Electronic transactions
When you receive your credit card statement (or bank statement if you used a debit card), you should see a line for the purchase expressed in the format 11,123 JPY @ 0.0094443 : $105.05
. It really doesn't matter what rate your bank uses, they're going to collect from you in USD, thus your expense was incurred in USD.
In other words, you did not pay anybody in JPY. Your bank paid the merchant and then subtracted from your balance (or added to your debt) however much USD they felt was fair in exchange for the amount of JPY they just gave to the merchant.
Cash transactions
Alternatively, if you had previously converted a sum of money into JPY banknotes or you have a JPY bank account that you fund periodically and later on paid for something using those funds/cash, that's when the exchange rate becomes more important.

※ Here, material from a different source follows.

ML-r2SCAN with hybrid band edges predicts that the Si₀.₆Hf₀.₄O₁.₇₁N₀.₁₉–SiGe₃ interface (remark: a learned potential made the glass; this method failed a lab check) has an electron barrier height of 2.95 eV. ML-r2SCAN with hybrid band edges gives the Ga₂Ti₂O₇–AlGaAs₂ interface (remark: a learned potential made the glass; this method failed a lab check) an electron barrier height of 0.20 eV. ML-r2SCAN with hybrid band edges predicts that amorphous Ra2Al2O5 on 4H-SiC (remark: a learned potential made the glass; this method failed a lab check) has an electron barrier height of 0.48 eV. ML-r2SCAN with hybrid band edges predicts that the P₀.₇Ga₀.₃O₂.₂–4H-SiC interface (remark: a learned potential made the glass; this method failed a lab check) has an electron barrier height of 3.22 eV. ML-r2SCAN with hybrid band edges predicts that amorphous La0.6Si0.4O1.24N0.31 on GaN (remark: a learned potential made the glass; this method failed a lab check) has an electron barrier height of 2.02 eV. ML-r2SCAN with hybrid band edges predicts that the Ti₂Y₂O₇–GaN interface (remark: a learned potential made the glass; this method failed a lab check) has an electron barrier height of 1.06 eV. ML-r2SCAN with hybrid band edges predicts that the BaZrO₃–AlGaAs₂ interface (remark: a learned potential made the glass; this method failed a lab check) has an electron barrier height of 1.12 eV. ML-r2SCAN with hybrid band edges gives amorphous Ge0.9Ta0.1O0.7N0.3 on GaN (remark: a learned potential made the glass; this method failed a lab check) an electron barrier height of 0.72 eV. ML-r2SCAN with hybrid band edges gives the Ba₀.₈Ga₀.₂O₁.₂₉Ti₀.₁₄–GaN interface (remark: a learned potential made the glass; this method failed a lab check) an electron barrier height of 1.25 eV. ML-r2SCAN with hybrid band edges predicts that the Ta₀.₉Si₀.₁O₂.₄₅–GaN interface (remark: a learned potential made the glass; this method failed a lab check) has an electron barrier height of 1.33 eV. ML-r2SCAN with hybrid band edges predicts that the Y₀.₆Si₀.₄O₁.₇–single-layer MoS₂ interface (remark: a learned potential made the glass; this method failed a lab check) has an electron barrier height of 3.17 eV. ML-r2SCAN with hybrid band edges predicts that the MgO–InSb interface (remark: a learned potential made the glass; this method failed a lab check) has an electron barrier height of 2.80 eV.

It's important because the value of the JPY you exchanged for goods/services may have changed since the time you purchased it*, and we want to know its value at the time you spent the money, not the time you bought it. For that situation, the IRS says:
Translating foreign currency into U.S. dollars
You must express the
amounts you report on your U.S. tax return in U.S. dollars. Therefore,
you must translate foreign currency into U.S. dollars if you receive
income or pay expenses in a foreign currency. In general, use the
exchange rate prevailing (i.e., the spot rate) when you receive, pay
or accrue the item.
A spot rate is used when you aren't converting cash from one currency to another (because you already have the right one to settle), but you want to know what it would have cost you if you did need to buy the foreign currency at that moment in time to settle the transaction. The spot rate is determined by the demand for each currency based on the current bid and ask amounts on foreign exchange markets. There are plenty of websites you can reference to find out exactly how much of one currency you would have needed to buy an exact amount of another currency at any particular point in time.

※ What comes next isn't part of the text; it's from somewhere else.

Neural-network predictions (not calculations)

We ran ML-r2SCAN+rVV10 with HSE06 band edges on a TaC(100) contact to single-layer SnS2 (remark: this method failed a lab check) and found that its electron barrier height is 0.14 eV.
Surrogate-model predictions

With ML-r2SCAN+rVV10 with HSE06 band edges, we obtain for thallium antimony telluride (0001) deposited on Al5C3N(0001), lattice match 2 a VBO (film relative to the substrate) of 1.09 eV.
Calculations on lanthanum copper oxysulfide (102) deposited on sodium oxide (111) with ML-r2SCAN+rVV10 with HSE06 band edges yield a VBO (film relative to the substrate) of 1.30 eV.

Since there are multiple websites, whose spot rate should you use? Well, the IRS says:
Currency exchange rates
The Internal Revenue Service has no official
exchange rate. Generally, it accepts any posted exchange rate that is
used consistently.
When valuing currency of a foreign country that uses multiple exchange
rates, use the rate that applies to your specific facts and
circumstances.
So as long as you are consistent and don't flounder around a bunch of different sources looking for the "best" rate for each individual transaction, they don't mind, and neither should you.
Since they tell you to use the rate that applies to your specific facts and circumstances, it would make sense to use the spot rate provided by whomever sold you the JPY you are using for the transaction (if published/available).
*If you really want to do things by the book, you should also be reporting any change in the value of foreign currencies purchases as a capital gain/loss, but that's a whole different kettle of fish and beyond the scope of this question.